The US Census Bureau released Census Explorer, a new interactive tool that lets you extrapolate data and create a street view map of demographics for your neighborhood, city, and state, comparing it against other areas of the country. This mapping tool is powered by American Community Survey (ACS) statistics from the Census Bureau's API, an application programming interface that allows developers to take data sets and reuse them to create online and mobile apps.
Not only is data from the 1990 and 2000 censuses included but also the latest ACS five-year statistics from the period 2008 to 2012. The United States housing bubble, economic crisis, recession, and aftermath are all within this critical time frame.
What can you find out? Go to Census Explorer to zoom in or enter an address for the data you’d like to map, including:
- Total population
- Percent 65 and older
- Foreign-born population percentage
- Percent of the population with a high school degree or higher
- Percent with a bachelor’s degree or higher
- Labor force participation rate
- Home ownership rate
- Median household income
According to the government, this is a pilot program and additional topics may be included in Census Explorer in the future.

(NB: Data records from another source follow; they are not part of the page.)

CdZnTeS (Pm)
functional: ML-r²SCAN with spin–orbit coupling
valence-band spin-splitting constant: 0.1849 eV Å

CuMgInTe3 (Cm)
functional: ML-GW (G0W0@r²SCAN)
estimated minimum vertical band gap in the presence of SOC: 1.13 eV

Cu3TlDy3Sr3AsO13 (Cmcm)
functional: ML-r2SCAN meta-GGA
remark: 4f levels left out
estimated change in the smallest direct energy gap per unit volumetric strain: -0.31 eV

Rb4Mn6CrSn2Br26 (C2)
functional: ML-r²SCAN+U+rVV10
spacing between the uppermost valence band and the next one of like spin: 0.244 eV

ML-r²SCAN predicts that SiB5C (C2/m, monoclinic) has an estimated E_gap of 2.13 eV. ML-HSE06 predicts that a neutral vacant Se site (Vac_{Se}) in Mg5Se4S (R3m, rhombohedral) (Se-rich regime) has an energy of formation of 4.45 eV. ML-r²SCAN, quasi-harmonic to first order gives olivine-type LiScSiO4 a r2SCAN-calculated average linear thermal expansivity at room temperature of 11.4 ppm/K. ML-TASK gives RaSrZnP2 (Cmc2_1, orthorhombic) an estimated E_gap of 1.40 eV.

ML-DFT-PBEsol predicts that Nb3BS in C2 has a shear modulus of 115 GPa. ML-r2SCAN+rVV10 gives V_Be^× in intermetallic Sc2BeCoBi4 in I-4m2 (Be-rich growth conditions) a formation energy of -0.02 eV. ML-DFT-r2SCAN predicts that Y5Ga3 in P63/mcm has a plasma frequency of 1.65 eV. ML-r2SCAN+U+rVV10 predicts that (NH4)2PdF6 in P63mc has an electron effective mass of 2.13 electron masses. ML-HSE06 + spin-orbit coupling predicts that Zn0.3125Cd0.6875Se/In0.375Al0.625As0.875P0.125 on InP(001) (remark: this method failed a lab check) has an electron barrier from the first layer into the second of 0.70 eV. ML-DFT-r2SCAN gives NbCr2FeP4 (niobium chromium iron phosphide) in Amm2 (remark: without LO-TO splitting) a highest zone-center phonon of 423 cm⁻¹. an ML model of a dielectric-dependent hybrid + spin-orbit coupling gives the junction between PbTiO3 and LaSc0.75Al0.25O3 on a (001) KTaO3 substrate (remark: this method failed a lab check) an electron barrier from the first layer into the second of 2.87 eV. ML-DFT-HSE06 predicts that Tl_Pb in NaPbB5O9 in P21/c (remark: further charges may be stable) has a transition level above valence band (+1/0) of 1.57 eV.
Values estimated by a neural network for possibly hypothetical materials (not first-principles results).

ML-r2SCAN, without spin-orbit coupling, over all directions run on PtSnO4 in C2/m finished: mean electron mass = 0.90 m_e
ML-r2SCAN run on MnS₈Si₄Zn in #120 finished: mean electron mass = 1.29 m_e
ML-r2SCAN run on ZnAl3SnN5 in I-4 finished: mean electron mass = 0.28 m_e
ML-r2SCAN+rVV10 run on C₂₄H₂₄BN in #123 finished: mean electron mass = 4.6 m_e
ML-r2SCAN run on Li4NbO4F in Cc finished: mean electron mass = 2.34 m_e
ML-r2SCAN run on Ba2As3 in P2/c finished: mean electron mass = 0.68 m_e
ML-r2SCAN+U+rVV10 run on Br₄Cl₂TeTl₂ in #12 finished: mean electron mass = 0.56 m_e
ML-r2SCAN+U run on U3O6S2 in Amm2 finished: mean electron mass = 13.5 m_e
Estimates, from a fitted model

# ML-estimated average volume per atom [Å³]; ML-estimated shear modulus G [gigapascals]; ML-estimated bulk modulus [GPa]; ML-estimated melting point [kelvins]
Li3SiS3F: 16.66 21 38.7 1113
Na3Co4Te2O12: 11.83 40 92 1427
Mn0.7Cr2.3RhN: 11.63 100 185 1583
LiCuAlF6: 10.45 41 67 1081
KDyH2Si2SO9: 12.40 29 54 1111
BiSnO3F: 13.69 47 96 1295
Na2LaH2BrO5: 13.68 20 44.5 919
BaAlAs0.2P0.8O: 20.9 41 69 1852
GdBiS3: 23.6 29 60 1420
Pb7BrF6: 21.2 15 43.7 739
Gd2Pb6S3I12: 36.0 11 22.1 883
AgTe5As4H4BrO5: 20.1 11 21.4 582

However, there is additional information available at the neighborhood level through the American Community Survey statistics that includes more than forty social, economic, and housing topics, including health insurance coverage statistics. Approximately one in thirty-eight US households receives an invitation to participate in the American Community Survey each year.
So, what do you think? Did you learn anything new about your neighborhood?